Humane Society argument

In other action, the council voted to table the final readings of an ordinance that would have restricted city pet owners to a maximum of four dogs and four cats.

The council acted after officials with the Humane Society of Southeast Missouri and several pet owners including former police chief Rick Hetzel argued that the city shouldn't change the existing animal control regulations which limit the number of household pets that aren't spayed or neutered.

Hetzel and other pet owners said the proposed limit would hinder city residents who serve as foster pet owners, taking in stray animals when no other home can be found for them.

"I do feel the ordinance we have is enforceable," animal shelter board member Requi Salter told the council.

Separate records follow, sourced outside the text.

PBEsol predicts that In3Al3P4As2 (Cm) has an average volume per atom of 23.6 A^3/atom.

HSE06 gives a 2D sheet of chromium silicon telluride (R-3) (2 layers thick) an ionization energy of 5.35 eV.

PBEsol predicts that Si7C (P-43m) has an average DOS within approximately ±0.4 eV of the Fermi level of 0.098 states/eV per atom, a highest zone-center phonon frequency of the computed cell of 601.7 1/cm and a ΔE_mix vs. Fd-3m C and Fd-3m Si of 166.5 meV per atom.

PBEsol predicts that a 2D sheet of germanium monoselenide has a lattice parameter along the a axis of 3.941 Å, a b lattice parameter of 4.081 Å and a height difference Δz between the highest and lowest atoms of 2.629 Å.

PBEsol gives the (11-20) surface of TaSiC2 (P3m1) (8.0 Å film) an E_surf of 2.08 J/m².

MACE-MPA-0 (machine-learned potential) predicts that aluminum arsenide has an incompressibility of 86 GPa. Experiment gives AlAs (F-43m) a bulk modulus of 74 GPa (zincblende).

PBE predicts that the neutral V_Zr defect in TaZrC2 (P4/mmm) (32-atom supercell, referenced to the pure elements) has an E_form of 6.53 eV.

PBE+D3 gives the Ba_K defect in CaKCO3F (P-6m2) (substituted fraction x = 1/4) (remark: doubtful: it includes the strain energy of another functional's geometry) a substitution energy of 1.00 eV.

PBEsol predicts that the (100) surface plane of Cu5Pd (C2/m) (d_slab = 6.3 Å) has a work function of 5.00 eV.

optB86b-vdW predicts that Mg4Sn2SiGeN8 (P1) (remark: doubtful: it includes the strain energy of another functional's geometry) has a Mg2SnGeN4–Mg2SnSiN4 mixing energy (Pc endmembers as reference) of -0.412 meV per atom.

revPBE+D3(BJ) gives InAgRb2Cl6 double perovskite an average volume per atom of 28.6 A^3/atom.

PBEsol predicts that Cd2SrPSb (P3m1) has a lattice parameter along the a axis of 4.510 Å, a lattice constant c of 7.483 Å, a calculated density of 5.861 g/cm³, a nearest-neighbor distance averaged over all atoms of 2.814 Å and a shortest interatomic distance of 2.716 Å.

PET-OMat-S (machine-learned potential) gives the (100) surface plane of Cu2TiHfGe2 (I4mm) (d_slab = 3.7 Å) an E_surf of 1.80 J/m².

PBE gives gallium antimonide (remark: doubtful) a calculated density of 5.300 g/cm³. In experiments on it, the density is 5.619 g/cm³ (single crystal, 293 K).

rVV10 gives a 2D sheet of 1T-TiSSe (3 layers thick) a density of states at the Fermi level of 0.224 states/eV per atom.

PBEsol+D3(BJ) predicts that the neutral Ga_P defect in gallium(III) phosphide (32 atoms/cell) (remark: doubtful: the moment doesn't fit the electron count, so bands are partly filled on this k-mesh) has a total spin moment per cell of 0.888 Bohr magnetons and a maximum spin magnetic moment on a single atom of 0.107 Bohr magnetons.

r²SCAN gives the Au_Ag defect (site 2 of 5) in Sn2CuAg5 (Pm) (20% Au-doped, at a (001) biaxial strain of +0.8% (ordered structure's axes)) an average DOS within approximately ±0.4 eV of the Fermi level of 0.263 states/eV per atom.

PBEsol predicts that the neutral V_N defect (site 5 of 6) in Al3InSc2N6 (Amm2) (24-atom supercell, referenced to the pure elements) (remark: doubtful: it includes the strain energy of another functional's geometry) has an E_form of 3.31 eV.

PBEsol gives the As_Sb defect (next to 6 Cr) in NiCr3Sb4 (P-3m1) (6.25% As doping) a lattice parameter along the a axis of 3.908 Å, a lattice constant c of 11.13 Å, an average distance from the impurity site to the 6 nearest atoms of 2.512 Å and a ΔV/V (per-atom volumes) of -1.692 %.

PBE gives the (100) surface of In2SeS (Pmn21) (8.2 Å film) an ionization energy of 5.72 eV.

PBEsol gives the neutral O_i defect in corundum (aluminum oxide) (oxygen-rich, 40 atoms/cell) an E_form of 3.58 eV.

PBE gives Sn3C5 (P-43m) an average DOS within approximately ±0.4 eV of the Fermi level of 0.181 states/eV per atom.

PBEsol gives the (010) surface plane of osmium diselenide (Pnnm) (d_slab = 11.9 Å) an electron affinity (EA) of 4.90 eV.

PET-MAD-S 1.6 (machine-learned potential) gives BeGeAs2 (R3m) (remark: without LO-TO splitting) a top zone-centre optical mode of 525 1/cm.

She said those who have their pets spayed or neutered are not the ones whose animals are nuisances. She said there is no need to limit spayed and neutered pets.

Knudtson urged city staff and animal shelter officials to work together to draft suitable restrictions that would allow the city to adequately address animal nuisance problems.

In other business, the council voted to restrict the purchase and use of fireworks. The restrictions include a ban on the sale and discharge of all aerial devices "on a stick."

Councilwoman Marcia Ritter cast the lone dissenting vote. Ritter said the restrictions didn't go far enough to ban dangerous fireworks.